The premise behind Yesterday is so preposterous because one cannot simply erase The Beatles from existence and expect those same songs to become hits in 2019.
I’ve touched on the film in my review published last month during the 2019 Chicago Critics Film Festival. However, there are things that I didn’t say last month. I’m going to dive into some of this right now. The cultural context of these songs are a factor in why they became hits. Ed Sheeran himself has said that The Beatles are one of his inspirations. We wouldn’t know this from watching the film. There are no attempts at changing his musical style. Why is this? It’s a major problem as far as the nature of the film is concerned. I get Oasis never forming but the film doesn’t even bother to explain why The Beatles not existing would lead to Coca-Cola not being a thing or Harry Potter never being written. I have zero problem with the latter for what it’s worth. Coke would become a trademark in 1941!
It goes without saying that I’m a big fan of The Beatles. I’m a child of the 1980s so I never got to see them perform in the 1960s. In 2011, I was honored to be in the presence of Sir Paul McCartney during his U.S. tour. When it comes to the greatest rock band of all time, I’m one who takes in as many films, documentaries, and television appearances as possible. That’s why this idea of a world without The Beatles was enough to pique my interest. Unfortunately, it fell quite short for me and not just because taking the film into romantic comedy territory.
I have nothing against the covers performed in the film. Some choices are certainly questionable such as the decision to include “Back in the U.S.S.R.” Do The Beach Boys still exist in the Yesterday universe? What about Chuck Berry? I emphasize this because that song was written as a parody of both Berry and The Beach Boys. As you can imagine, this song did not particularly sit well upon its release. Anyway, McCartney spoke about the song during a 1984 interview with Playboy.
I wrote that as a kind of Beach Boys parody. And Back in the U.S.A. was a Chuck Berry song, so it kinda took off from there. I just liked the idea of Georgia girls and talking about places like the Ukraine as if they were California, you know? It was also hands across the water, which I’m still conscious of. ‘Cause they like us out there, even though the bosses in the Kremlin may not. The kids do. And that to me is very important for the future of the race.

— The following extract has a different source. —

At the optB88-vdW level, SrBaP4O12 (P2/m, No. 10) shows a volume per atom of 11.7 A^3/atom.

At the GGA-PBEsol level, PbSi5N8 (Pm) shows an electron effective mass of 0.54 m_e.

This is just one song that appears in the film. But again, it’s a song that doesn’t have the same reason for existing if it’s taken out of the 1960s. The context for just plucking the film into 2019 just isn’t there. I get that Jack Malik wants to bring all The Beatles’ music back into the world. A world without The Beatles isn’t a great world at all. I’ll give you that right there. This is where I would suggest reading Revolution in the Head: The Beatles’ Records and The Sixties by Ian MacDonald.

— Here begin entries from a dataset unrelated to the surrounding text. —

Calculated properties

Within HSE06, the H_i defect in theta-alumina (charge 0, spin 1/2, about Cs symmetry, nucleus: Al with 4 O at 1.76 to 1.82 Å and 1 H at 1.98 Å, 1.98 Å from the atom with the most spin, mean of 2 alike) (remark: this charge is never the stable one; the isotropic part lacks core polarization) is found to have an isotropic ²⁷Al hyperfine coupling a of 1.31 MHz and an axial ²⁷Al hyperfine coupling b (A∥ = a + 2b) of 6.78 MHz.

DFT results

Crystal  Space group  Case  Method  Remark  Result
monoclinic InGaZnO4 (IGZO)  P2/m  Sn–N complex (Sn_Ga–N_O), ordered cations, ground-state configuration in each charge state  DD-r²SCAN  the supercell may bias an open shell's anisotropy; not checked against measurements  lowest principal value of the elastic dipole (positive if it expands the crystal) (charge +1, Fermi level at the valence band top) 9.7 eV; middle principal value of the elastic dipole (positive if it expands the crystal) (charge +1, Fermi level at the valence band top) 10.6 eV; highest principal value of the elastic dipole (positive if it expands the crystal) (charge +1, Fermi level at the valence band top) 17.2 eV
interstitial H near the interface of amorphous Al2O3 on β-Ga2O3(-201)  -  4.0 Å into the β-Ga2O3 from interface 2, bonded to 1 O at charge +1, bonded to 2 Ga at charge -1  HSE  one site in one model; one charge is only metastable; this method missed its lab check; includes rebonding  mass-weighted displacement ΔQ between the charge states (+1/-1) 5.2 amu^½ Å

Take a look at their late 1960s work. The Beatles would record Sgt. Pepper’s Lonely Hearts Club Band as a direct result of Pet Sounds by The Beach Boys. There’s a domino effect here because Pet Sounds was recorded directly as a result of Rubber Soul.
If you take The Beatles away from history, it can’t be done without serious ramifications. This is why Yesterday‘s problems are here to stay.